Consturct a backward Monte Carlo tree and search to find portions of the belief space in POMDPs that are guaranteed to lead to a certain outcome. This package is integrated into the POMDPs.jl ecosystem.
This is the official repo for the paper:
Yildiz, A., Yel, E., Vazquez-Chanlatte, M., Wray, K., Kochenderfer, M., Witwicki, S., "Backward Monte Carlo Tree Search: Charting Unsafe Regions in the Belief-Space" (2023, In Review).
You first need to download and install Julia. This repo has been tested to run on Julia v1.6.3.
To install the package in this repo, in a Julia REPL, run the following lines:
using Pkg
pkg"add https://github.com/sisl/BackwardMCTS"
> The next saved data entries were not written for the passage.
## MgV₂S₄ (#227)
PBEsol+DMFT results
largest screened d-shell local moment in the paramagnetic phase: 2.025 Bohr magnetons
maximum equal-time d-shell moment: 2.348 Bohr magnetons

## Ta₃Nb₂Rh (#123), -1.5% (001) biaxial strain
r²SCAN results
volume: 17.0 Å3/atom

## C₆H₁₂Se₂ (#2)
HSE06+D3 results
electron effective mass: 2.59 mₑ

## Ti₈Fe₆CoIr (#139)
r2SCAN+rVV10 results
remark: doubtful
D(E) averaged from about 0.4 eV below to about 0.4 eV above EF: 0.491 states/eV per atom
spin polarisation of the electronic states near the Fermi level: 36.52 %
maximum local spin moment: 1.408 Bohr magnetons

Computed values

Formula & Space group & System & Method & Computed band gap [eV] & measured \\
\hline
Rb2SrZn2Se3S & Cm & - & GW (G0W0@HSE06) & 3.36 & - \\
calcium tin telluride Ca2SnTe3 & P-3m1 & (10-10)-oriented surface, film thickness 11.6 Å & optB86b-vdW & 0.73 & - \\
zirconium oxide Zr2O & P4_2/mnm & (001)-oriented surface, film thickness 4.9 Å & HSE06 & 0.00 & - \\
TiAl & I41/amd & (001) surface, 6.6 Å film & r2SCAN & 0.00 & bulk TiAl (phase not stated): band gap 0 eV (metallic, no gap) \\
BaSeS & Cmcm & sheet, 1 layer & HLE17 & 2.32 & - \\
Zn4SSe3 & P3m1 & (11-20) surface, 7.9 Å film & HISS & 3.72 & - \\
PbMn2Br6 & C2/m & sheet, 1 layer & LDA & 1.73 & - \\
YNbN2 & Pnma & (100) surface, 14.0 Å film & HSE06 & 0.00 & - \\
orthorhombic perovskite NaOsO3 & - & (100)-oriented surface, film thickness 8.0 Å & HSEsol+SOC & 0.00 & bulk NaOsO3 (Pnma): band gap 0.1 eV (extrapolated to 0 K, by optical conductivity) \\
BaPdNiGa & R3m & (11-20) surface, 8.6 Å film & MGGAC & 0.00 & - \\
Pt5Ni & - & (010) film, about 12 Å thick, with Ir for the outermost Pt & HSE06 & 0.00 & - \\
germanium ditelluride (GeTe2) & - & slab cut parallel to the (001) plane, ~12 Å thick, outermost Te replaced by S & HSE06 & 0.77 & - \\
intermetallic Co2Cu2Al & R-3m & - & HSEsol & 0.00 & - \\
9R-barium germanate & - & - & GW (G0W0@r²SCAN) & 4.11 & - \\
Sc3Ga & Pm-3m & - & WC & 0.00 & - \\
intermetallic NiCo3Ru & Cmcm & - & PBEsol+DMFT & 0.00 & - \\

Fe<sub>2</sub>CoPtNi<sub>2</sub> (P4mm), -0.8% biaxial strain in the (110) plane by PBEsol → net magnetic moment 1.4 μB/atom
BaAg<sub>2</sub>Al (R-3m), on the lattice of BaCu2Al by r2SCAN → density of states within about 0.2 eV of the Fermi level 0.463 states/eV per atom, mean Fermi velocity 6.721 10⁵ m/s, Drude plasma energy (mean over directions) 5.667 eV, Drude plasma energy (in the basal plane) 6.652 eV, Drude plasma energy (along c) 2.798 eV, resistivity times mean free path, ρλ (mean over directions) 13.41 10⁻¹⁶ Ω m²
HfTiGe<sub>2</sub> (R-3m) by PBEsol → phonon-limited resistivity at 300 K 43 μΩ cm
LuCu<sub>4</sub>Ga (Cmmm) by PBEsol (remark: without LO-TO splitting) → highest zone-center phonon frequency 297 cm-1
Mg<sub>2</sub>Ni<sub>3</sub>As (R-3m) by LDA → density of states within about 0.2 eV of the Fermi level 0.531 states/eV per atom
BaPbSe<sub>2</sub> (R-3m) by PBEsol → bulk modulus 47 GPa
Ba3P2O8 (R-3m), +4.5% shear strain between [1-100] and [11-20] by r2SCAN → energy relative to the unstrained cell 3.151 meV/atom, shear stress 1.526 GPa
SrMgAg (P4/nmm), on the lattice of SrMgZn by PBEsol → resistivity times mean free path, ρλ (along c) 21.71 10⁻¹⁶ Ω m²
SO<sub>2</sub> (sulfurous anhydride) (P2<sub>1</sub>) by HSE06+D3 → longest distance from O to its first shell of neighbours 1.423 Å
ZnAu (R-3m), 4 + 4 superlattice by PBEsol → volume 16 Å³/atom; vs experiment: ZnAu (Pm-3m): volume = 15.48 Å³/atom (diffraction)
Mg<sub>3</sub>Y<sub>3</sub>CuSi<sub>2</sub> (P-62m) by PBEsol → bulk modulus 75 GPa
Ca<sub>3</sub>YSc<sub>2</sub>Pt<sub>6</sub> (C2) by r2SCAN → mean distance from Y to its 7 nearest neighbours 2.979 Å, mean distance from Sc to its 7 nearest neighbours 2.895 Å
SnSb<sub>2</sub>O<sub>6</sub> (C2/c) by HSE06 → volume 13 Å³/atom
YIr<sub>2</sub>Sn (I4/mmm) by r2SCAN → density of states within about 0.2 eV of the Fermi level 0.220 states/eV per atom, mean Fermi velocity 9.059 10⁵ m/s
Rb<sub>3</sub>TeF (Pm-3m) by AM05 → volume 34 Å³/atom
Cs4TlI4Cl (I4) by PET-OMAD-S (machine-learned potential) → lowest optical phonon at the zone centre (negative if imaginary) 18.84 cm⁻¹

Simulation summary

## Ta3FeAl2C [Fd-3m]
DFT (PBE) results
a-axis length: 11.59 angstrom

## Cu6PtCo [P-6m2, No. 187], +0.75% isotropic strain within the (0001) plane
DFT (PBE) results
a-axis length: 5.252 angstrom
lattice parameter c: 4.213 angstrom
calculated density: 10.48 g/cm^3
average nearest-neighbor distance: 2.583 angstrom
shortest Pt–neighbor distance in the first coordination shell: 2.616 angstrom
maximum first-shell bond length around platinum: 2.626 angstrom

## V2Bi2PbO9 [Cmc21, No. 36]
PBE+U results
a-axis length: 23.82 angstrom
unit-cell parameter b: 5.598 angstrom
lattice parameter c: 5.725 angstrom

## GaBNP [P-6m2, No. 187]
rev-vdW-DF2 results
a-axis length: 3.594 angstrom
lattice parameter c: 5.418 angstrom
calculated density: 3.438 g/cm^3
average nearest-neighbor distance: 2.075 angstrom

## PdN6H12O4 [C2/m, No. 12], +2.4% isotropic strain within the (001) plane
r2SCAN+rVV10 results
a-axis length: 10.55 angstrom
unit-cell parameter b: 7.155 angstrom
lattice parameter c: 5.865 angstrom
calculated density: 2.189 g/cm^3
average nearest-neighbor distance: 1.120 angstrom
shortest H–neighbor distance in the first coordination shell: 1.017 angstrom

## YGa3O6 [R3], -3% biaxial strain in the (0001) plane
DFT (PBE) results
a-axis length: 5.091 angstrom
lattice parameter c: 14.28 angstrom
calculated density: 6.124 g/cm^3
average nearest-neighbor distance: 1.957 angstrom
shortest Y–neighbor distance in the first coordination shell: 2.154 angstrom
maximum first-shell bond length around yttrium: 2.372 angstrom

## La3Ga2Al2Cl [Cm], +1.6% uniaxial strain along [010]
DFT (PBEsol) results
a-axis length: 11.29 angstrom
unit-cell parameter b: 11.73 angstrom
lattice parameter c: 8.042 angstrom
calculated density: 5.641 g/cm^3
average nearest-neighbor distance: 2.780 angstrom
shortest Cl–neighbor distance in the first coordination shell: 2.822 angstrom

## PdCo3Te4 [P2/m, No. 10]
DFT (PBE) results
remark: doubtful
a-axis length: 5.418 angstrom
unit-cell parameter b: 3.970 angstrom
lattice parameter c: 6.978 angstrom
calculated density: 8.782 g/cm^3
average nearest-neighbor distance: 2.617 angstrom
angle β between the conventional lattice vectors a and c: 91.39 °

## InS [P-6m2], +3% biaxial strain in the (0001) plane
PBE+D3(BJ) results
a-axis length: 3.987 angstrom
lattice parameter c: 15.61 angstrom
calculated density: 4.540 g/cm^3
average nearest-neighbor distance: 2.556 angstrom
shortest In–neighbor distance in the first coordination shell: 2.556 angstrom
maximum first-shell bond length around indium: 2.793 angstrom
experimental value: unstrained InS (orthorhombic, Pnnm): density 5.2 g/cm³ (298 K)

## Cu2Sc3GaO8 [R-3m]
DFT (PBE) results
a-axis length: 6.228 angstrom
lattice parameter c: 14.77 angstrom
calculated density: 4.615 g/cm^3
average nearest-neighbor distance: 2.041 angstrom
shortest Cu–neighbor distance in the first coordination shell: 1.980 angstrom
maximum first-shell bond length around copper: 2.055 angstrom

## Cr2Ti2Bi2O11 [C2/m, No. 12]
PBE+U results
a-axis length: 14.60 angstrom
unit-cell parameter b: 3.825 angstrom
lattice parameter c: 10.15 angstrom
angle β between the conventional lattice vectors a and c: 132.7 °

## BiLa2Sb3 [Aem2, No. 39], -2% isotropic strain within the (001) plane
DFT (PBEsol) results
a-axis length: 17.62 angstrom
unit-cell parameter b: 6.255 angstrom
lattice parameter c: 6.336 angstrom
calculated density: 8.106 g/cm^3
average nearest-neighbor distance: 3.092 angstrom
shortest La–neighbor distance in the first coordination shell: 3.207 angstrom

To execute a backward MCTS for the partially observable GridWorld enviroment in the paper:
export JULIA_NUM_THREADS=num_of_threads # parallelize Julia to multiple threads
cd src
julia run_benchmark_GridWorld.jl --threads num_of_threads
where num_of_threads
is the maximum number of threads (e.g. 16) you would like to allocate (leave no space before or after the '=' symbol).
Below is the full list of arguments that can be passed in.
"--gridsize"
arg_type = Int
default = 8
help = "Length of the an edge of the GridWorld (equal width and length)."
"--t_prob"
arg_type = Float64
default = 0.7
help = "Probability of a correct transition."
"--o_prob"
arg_type = Float64
default = 0.9
help = "Probability of a correct observation."
"--exploration_const"
arg_type = Float64
default = 0.1
help = "Exploration constant `k_ucb` (Section A.2 in paper) during action selection."
"--z_dist_exp_const"
arg_type = Float64
default = 20.0
help = "Exponential constant `k_z-exp` (Section A.4 in paper) to tune the steepness of the z-curve."
"--threads"
arg_type = Int
default = 20
help = "Simultaneous number of branches spawned across multiple threads. I.e. how many threads to use?"
"--sims_per_thread"
arg_type = Int
default = 10
help = "How many branches should each thread spawn?"
"--max_timesteps"
arg_type = Int
default = 10
help = "Maximum number of timesteps to go back in time while constructing the BackwardTree."
"--rollout_random"
arg_type = Bool
default = true
help = "true: Select random action if rolling out; false: Select action with smallest linear program cost (computationally significantly more expensive!)."
"--val_epochs"
arg_type = Int
default = 10000
help = "Number of epochs for forward simulations (during validation)."
"--noise_seed"
arg_type = Int
default = 149
help = "Seed for RNG. Should be a prime number, due to how parallelization is setup across threads."
"--savename"
arg_type = String
default = "benchmarkRun_" * string(now())
help = "Save name to locally save results. Any valid String accepted. Pass no arguments to skip saving."